I know usual techniques in partial fractions such as the ones described in Wiki. But I don't understand how this process works in a precise manner.
I've seen in some complex analysis textbooks, discussions of partial fractions. So should I be aided by complex analysis to properly (and precisely) grasp the idea of partial fraction?
Please help!
Consider a rational function $p(z)/q(z)$ where $p(z)$ and $q(z)$ are polynomials, and the degree of $q$ is greater than that of $p$. Factor $q(z) = \prod_{j=1}^m (z - r_j)^{d_j}$, where $r_j$ are complex numbers and $d_j$ positive integers. Then the basic result is that we can write $$ \dfrac{p(z)}{q(z)} = \sum_{j=1}^m \sum_{k=1}^{d_j} \dfrac{c_{jk}}{(z - r_j)^k}$$ for some complex numbers $c_{jk}$.

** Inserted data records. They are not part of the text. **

Formula & Space group & Method & Result \\
\hline
Li4MnVW2O12 & P1 & r²SCAN+U shifted to the HSE06 gap & refractive index at 589 nm at 19° to the c axis 2.27; refractive index at 589 nm for light polarized at 34° to b 2.37; n (λ = 589 nm, E at 31° to a) 2.40 \\
TiNbF6 & I4/mmm & r²SCAN+U shifted to the HSE06 gap & ordinary refractive index at 589 nm 3.23; refractive index n in the crystallographic c direction at λ = 589 nm 4.39 \\
NbON & P21/m & r²SCAN shifted to the HSE06 gap & refractive index at 589 nm at 43° to the c axis 2.98; real part of the refractive index for E ∥ b at 589 nm 3.12; n (λ = 589 nm, E at 27° to a) 3.36 \\
potassium palladium hydride (K3PdH3) & P42/mnm, No. 136 & r²SCAN shifted to the HSE06 gap & ordinary refractive index at 589 nm 2.10; refractive index n in the crystallographic c direction at λ = 589 nm 2.25 \\
TlInP2S6 & P-1, No. 2 & r²SCAN+rVV10 shifted to the HSE06 gap & refractive index at 589 nm for light polarized at 23° to b 2.47; n (λ = 589 nm, E at 11° to a) 2.72; refractive index at 589 nm at 30° to the c axis 2.80 \\
LaCdSbO & P4/nmm, No. 129 & r²SCAN shifted to the HSE06 gap & ordinary refractive index at 589 nm 3.97; refractive index n in the crystallographic c direction at λ = 589 nm 3.77 \\
C12H8Br2N2O2Ru & Pc, No. 7 & r²SCAN+rVV10 shifted to the HSE06 gap & refractive index at 589 nm at 4° to the c axis 1.90; refractive index at 589 nm nearly normal to the bc plane 2.01; real part of the refractive index for E ∥ b at 589 nm 2.06 \\
ScPO4 & Cmcm & r²SCAN shifted to the HSE06 gap & index of refraction along a at a wavelength of 589 nm 1.71; real part of the refractive index for E ∥ b at 589 nm 1.80; refractive index n in the crystallographic c direction at λ = 589 nm 1.76 \\
KBiSe2 & R-3m & r²SCAN+rVV10 shifted to the HSE06 gap & ordinary refractive index at 589 nm 3.70; refractive index n in the crystallographic c direction at λ = 589 nm 3.14 \\
cesium sodium zirconium iodide (Cs2NaZrI6) & C2/m, No. 12 & r²SCAN+rVV10 shifted to the HSE06 gap & n (λ = 589 nm, E at 22° to a) 1.88; refractive index at 589 nm at 14° to the c axis 1.96; real part of the refractive index for E ∥ b at 589 nm 1.99 \\
Ag3ClF4 & Cc, No. 9 & r²SCAN shifted to the HSE06 gap & real part of the refractive index for E ∥ b at 589 nm 0.74; n (λ = 589 nm, E at 10° to a) 0.79; refractive index at 589 nm at 32° to the c axis 1.83 \\
Be2(BO3)I & R-3c, No. 167 & r²SCAN shifted to the HSE06 gap & ordinary refractive index at 589 nm 1.75; refractive index n in the crystallographic c direction at λ = 589 nm 1.91 \\
CaAs2S4 & P1, No. 1 & r²SCAN+rVV10 shifted to the HSE06 gap & refractive index at 589 nm for light polarized at 15° to b 2.74; n (λ = 589 nm, E nearly ⊥ ab) 3.22; n (λ = 589 nm, E at 14° to a) 3.69 \\
SrCaCdO2Cl2 & Cm, No. 8 & r²SCAN shifted to the HSE06 gap & refractive index at 589 nm at 43° to the c axis 1.82; real part of the refractive index for E ∥ b at 589 nm 1.83; n (λ = 589 nm, E at 12° to a) 1.85 \\
ScP3O9 & Cc, No. 9 & r²SCAN shifted to the HSE06 gap & real part of the refractive index for E ∥ b at 589 nm 1.59; refractive index at 589 nm at 56° to the c axis 1.60; n (λ = 589 nm, E at 19° to a) 1.61 \\
(NH4)2ReI6 & P4/mnc, No. 128 & r²SCAN+rVV10 shifted to the HSE06 gap & ordinary refractive index at 589 nm 2.63; refractive index n in the crystallographic c direction at λ = 589 nm 2.49 \\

Calculated properties

GaLaBaO4 in P2_1/m, #11 | r2SCAN shifted to the HSE06 gap | refractive index nb at 589 nm 1.87 | refractive index at 589 nm for light polarized at 47° to a 1.91 | RI at 589 nm (29° from the c axis) 1.94
CsRb(ClO3)2 in C2/c | r2SCAN | me* 6.40 m0
PdAg6F12 in R-3, #148 | r2SCAN (remark: metallic, and in good metals electrons carry most of the heat) | B/G ratio 5.50 | longitudinal acoustic velocity 3.73 km/s | transverse speed of sound 1.43 km/s | average sound speed v_avg 1.62 km/s | T_Debye 197 K | κ_min 0.61 W/(m K)
Ti2Zr3Pb5O15 in Cmm2, #35 | r2SCAN | effective electron mass in the a direction 0.63 m0 | electron mass parallel to the b-axis 3.0 m0 | effective electron mass in the c direction 6.7 m0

The "complex analysis" proof of this goes like this: let $\sum_{k=1}^{d_j} c_{jk}/(z - r_j)^k$ be the principal part of $p(z)/q(z)$ at the pole $r_j$. Let $f(z) = p(z)/q(z) - \sum_{j=1}^m \sum_{k=1}^{d_j} c_{jk}/(z - r_j)^k$. Its singularities at the $r_j$ are removable; after removing those singularities, we have an entire function that goes to $0$ as $z \to \infty$. By Liouville's theorem it is $0$.